However, by the end of September 2006, the landlord was having second thoughts about the refurbishment project and decided to 'hold fire' until the circumstances were right. In October 2006, the landlord instructed its agents to market the premises, clearly having decided no longer to carry out the refurbishment. However, the tenant was not informed of the landlord's change of mind. In November 2006, the tenant signed a lease of new premises, and in December 2006 vacated. In 2007, when it became clear that the landlord was not intending to carry out the refurbishment of the premises, the tenant commenced proceedings for compensation under section 37A(2) of the 1954 Act.

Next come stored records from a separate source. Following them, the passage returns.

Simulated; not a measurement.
{"formula": "Ba3Pt2Ga2", "space_group": "Immm", "property": "electric field gradients and quadrupole couplings", "method": {"name": "r²SCAN", "program": "our DFT code", "known_error": "In our tests on 74 crystals, 83 quadrupole couplings of various elements lay typically 10% from the measured ones, and within 25% four times in five, though small ones can be far off."}, "notes": ["The gradients are for atoms at rest. Vzz is the tensor's principal value of largest size. A coupling is the size of eQVzz/h, for the isotope's tabulated quadrupole moment Q (Stone, IAEA, INDC(NDS)-0833, 2021). A site's number counts its element's sites in the structure's order. The gradients are calculated with harder PAW data than usual, which can change the gradients at elements other than Pt by about a tenth.", "Spin–orbit coupling is left out, which can move the gradients at and beside Pt. In our tests it moved some heavy elements' by next to nothing, and Bi's in Bi₂Se₃ by over half.", "The gradient at Pt is what is left of large parts that cancel. In our repeats of gradients over 0.3 × 10²¹ V/m² that passed our other checks, our DFT code's and VASP's sizes differed by over a quarter at 3 of 36 sites of Pd and 12 of 55 of Pt."], "caution": "Some of these results are doubtful; see the notes after them.", "values": {"sites": {"Ba1": {"Vzz_1e21_V_per_m2": -11.3, "asymmetry": 0.41, "isotope": "137Ba", "quadrupole_coupling_size_MHz": 64.7, "highest_NQR_line_MHz": 33.3}, "Ba2": {"Vzz_1e21_V_per_m2": -7.84, "asymmetry": 0.61, "isotope": "137Ba", "quadrupole_coupling_size_MHz": 44.8, "highest_NQR_line_MHz": 23.7}, "Ga": {"Vzz_1e21_V_per_m2": 4.58, "asymmetry": 0.1, "isotope": "69Ga", "quadrupole_coupling_size_MHz": 18.9, "highest_NQR_line_MHz": 9.49}}}, "structure": {"cell": {"a": 4.524, "b": 4.982, "c": 18.273}, "sites": [["Ba", "2a", 0, 0, 0], ["Ba", "4j", 0.5, 0, 0.1902], ["Pt", "4j", 0.5, 0, 0.367], ["Ga", "4i", 0, 0, 0.4301]], "relaxed_in": "r²SCAN", "starting_structure": "a calculated one from the Alexandria database"}, "ground_state": {"method": "r²SCAN", "program": "our DFT code", "energy_above_hull_meV_per_atom": 70, "magnetic_order": "none"}, "notes_on_the_results": {"notes": ["By Löwdin's projections, Pt's d orbitals hold 9.14 electrons, and dxy + dx²−y² − (dxz + dyz)/2 − dz² is +0.11, with z along the axis of Vzz. These counts move charge from anions to cations, so they compare only between sites with like neighbours, and to about 0.03 electron. A positive imbalance makes Vzz more positive, but uneven p orbitals, which aren't counted, often outweigh it.", "At Ba1, Ba2 and Ga, a coarser mesh of k-points may change the gradient by up to a quarter, or by 0.04 × 10²¹ V/m² where it is small."]}, "run_times": {"this_property": ["Our DFT code, r²SCAN single point with electric field gradients, 2 runs (7 atoms, 800 eV cutoff): 36 s (1,125 k-points) and 51 s (1,944 k-points) on 16 vCPUs (AMD EPYC).", "Our DFT code, r²SCAN single point (7 atoms, 480 k-points): 25 s on 4 vCPUs (AMD EPYC).", "Together these used 25 vCPU-minutes."]}}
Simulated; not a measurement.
{"formula": "TiBr4", "space_group": "Pa-3", "property": "relaxed structure and ground state", "method": {"name": "r²SCAN-L", "program": "VASP 6.6.1", "in_general": "The crystal is relaxed with density functional theory in VASP, a plane-wave PAW code, using r²SCAN-L, a meta-GGA functional that takes the density's Laplacian in place of the orbitals' kinetic energy, with spin. DFT starts from a learned potential's guess (PET-MAD or PET-OMat) where that lies near the starting structure, and from the starting structure too where the guess goes far. A few collinear magnetic orders are tried wherever a moment survives, and the relaxation keeps the starting symmetry unless such an order lowers it. All this is at 0 K, for perfectly ordered crystals, without zero-point energy, spin–orbit coupling, a Hubbard U or long-range dispersion forces. VASP gives the energies, forces and stresses, and our own optimiser moves the atoms and the cell, with the stress corrected for the finite cutoff. With moments it converges badly in VASP at these settings. In our tests on 16 small magnets a tenth of its runs failed, and only four crystals had a result after four or more hours on 16 CPUs. Four elements that it doesn't take here converged in it to energies that seem too low by over 0.1 eV per atom, and a compound could do the same.", "caveats": ["In our tests this functional took one or more elements, which it isn't run on, to energies that seem too low by over 0.1 eV per atom. A compound could do the same."]}, "structure": {"cell": {"a": 11.366}, "sites": [["Ti", "8c", 0.1295, 0.1295, 0.1295], ["Br", "8c", 0.2475, 0.2475, 0.2475], ["Br", "24d", 0.0088, 0.2474, 0.0138]], "relaxed_in": "r²SCAN-L", "starting_structure": "a measured one from the Crystallography Open Database", "before_relaxation": {"space_group": "Pa-3", "cell": {"a": 11.258}, "sites": [["Ti", "8c", 0.1311, 0.1311, 0.1311], ["Br", "8c", 0.248, 0.248, 0.248], ["Br", "24d", 0.0094, 0.2482, 0.0165]]}}, "values": {"volume_Å3_per_atom": 36.71, "density_g_per_cm3": 3.32, "formation_energy_eV_per_atom": -1.322, "band_gap_eV": 2.82, "least_direct_gap_eV": 2.82, "magnetic_order": "none"}, "measured": ["Measured at an unlisted temperature: a = 11.258 Å (Zhurnal Neorganicheskoi Khimii 35, 882, 1990; COD 1535632). The relaxed volume is 2.9% larger. In the measured cell, the relaxed fractional coordinates put every atom within 0.04 Å of its measured place."], "notes_on_the_results": {"notes": ["Relaxed TiBr₄: space group Pa-3, 40 atoms in the primitive cell, 36.71 Å³ per atom, 3.32 g/cm³", "Neighbours: Ti has 4 Br (1 at 2.32 and 3 at 2.33 Å) [TiBr₄ tetrahedron]. Br1 has 1 Ti at 2.32 Å. Br2 has 1 Ti at 2.33 Å.", "The strongest bonds, judged by their lengths, form separate TiBr₄ groups, and the shortest contact between those is Br–Br at 4.02 Å.", "Formation energy: −1.322 eV per atom, from hcp Ti (space group P6_3/mmc) and solid Br₂ (space group Cmce).", "Magnetism: no moments survive from a start with parallel spins.", "Band gap (r²SCAN-L): 2.82 eV, direct, at Γ."]}, "run_times": {"this_calculation": ["The learned potential PET-MAD, first guess at the structure, which DFT may not use (40 atoms): 17 s on 4 vCPUs (AMD EPYC).", "VASP, r²SCAN-L single point (40 atoms, 4 k-points, spin-polarised, light settings): 64 min on 16 vCPUs (AMD EPYC).", "The learned potential PET-OMat, finite-difference Hessian to precondition DFT's relaxation, 2 runs (40 atoms): 10 to 11 s each on 4 vCPUs.", "VASP, r²SCAN-L relaxation, 2 runs (40 atoms): 22 min (4 k-points, 5 steps) and 25 min (3×3×3 k-mesh, 3 steps) on 16 vCPUs (AMD EPYC).", "VASP, r²SCAN-L single point with band energies (40 atoms, 2×2×2 k-mesh, bands at 20 k-points): 25 min on 16 vCPUs (AMD EPYC).", "Together these used 36 vCPU-hours."]}}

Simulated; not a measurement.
{"formula": "Rb2ThTe3", "space_group": "C2/m", "property": "Bader charges", "method": {"name": "r²SCAN+rVV10, with Bader's analysis of the density", "program": "our DFT code", "known_error": "In our tests on over 100 crystals, our DFT code's and VASP's mean charges of an element differed by 0.01 e in the median, and by about 0.3 e at most, in perchlorates, where our DFT code's match a calculation with all the electrons."}, "notes": ["A Bader charge is not an oxidation state: in a salt it's usually smaller, and in an alloy it also counts how the atoms share the space.", "Our own script averages the atoms' charges, and gives any maximum of the density on a bond between two like atoms of a non-metal or metalloid to those atoms.", "The values leave out spin–orbit coupling.", "The remaining notes are on the crystal's structure and ground state.", "The gap in r²SCAN+rVV10 is typically 20 to 30% too narrow, by our tests.", "With spin–orbit coupling a gap in r²SCAN+rVV10 is usually too narrow, so it needn't be nearer the real one than the gap without."], "structure": {"cell": {"a": 8.276, "b": 14.31, "c": 8.831, "beta": 108.3}, "sites": [["Rb", "2a", 0, 0, 0], ["Rb", "2d", 0, 0.5, 0.5], ["Rb", "4g", 0, 0.3477, 0], ["Th", "4h", 0, 0.1684, 0.5], ["Te", "4i", 0.1999, 0, 0.7072], ["Te", "8j", 0.2418, 0.1857, 0.2861]], "relaxed_in": "r²SCAN+rVV10", "starting_structure": "a guess, made by putting other elements into another crystal's structure, and relaxing or resizing it with learned potentials"}, "values": {"mean_charges_e": {"Rb": 0.78, "Th": 2.08, "Te": -1.21}, "mean_basin_volumes_Å3": {"Rb": 30.0, "Th": 24.7, "Te": 54.2}}, "ground_state": {"method": "r²SCAN+rVV10", "program": "our DFT code", "energy_above_hull_meV_per_atom": 0, "magnetic_order": "none"}, "repeats": [{"of": "Bader's analysis", "report": ["The program critic2 divided VASP's r²SCAN+rVV10 density of our DFT code's structure among the atoms by Bader's method.", "Bader charges, in e, as each element's mean: Rb +0.78, Th +2.05 and Te −1.20."]}], "run_times": {"this_property": ["Our DFT code, r²SCAN+rVV10 single point with Bader charges (12 atoms, 84 k-points): 31 s on 16 vCPUs (Intel Xeon)."]}}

The judge at first instance was of the view that the section did not apply as there was neither misrepresentation nor concealment. He said that the landlord's covering letter accurately stated its intentions at the time it was sent and that the landlord did not represent that it would not change its mind in the future nor that it would inform the tenant if it did change its mind. The judge was also of the view that the word 'concealment' was to be contrasted with a term such as 'non-disclosure' and indicated that there had to be some deliberate conduct on the part of the landlord.

The Court of Appeal, however, took the opposite view. It said it was implicit in section 37A that there may be a representation or concealment resulting from the conduct of the landlord even where no application for new tenancy is made, and the tenant simply takes the landlord's representations at face value and acts on them. It said that the representation given by the landlord in this case was not simply a statement of what was in the mind of the landlord at that time, but was directly referable to a statutory process designed in due course to enable the landlord to obtain possession and that, therefore, it either should be regarded as a continuing representation which became false, and therefore a misrepresentation or gave rise to a duty or, at least, an expectation that the landlord would inform the tenant if it changed its mind and its failure to do so should be regarded as concealment.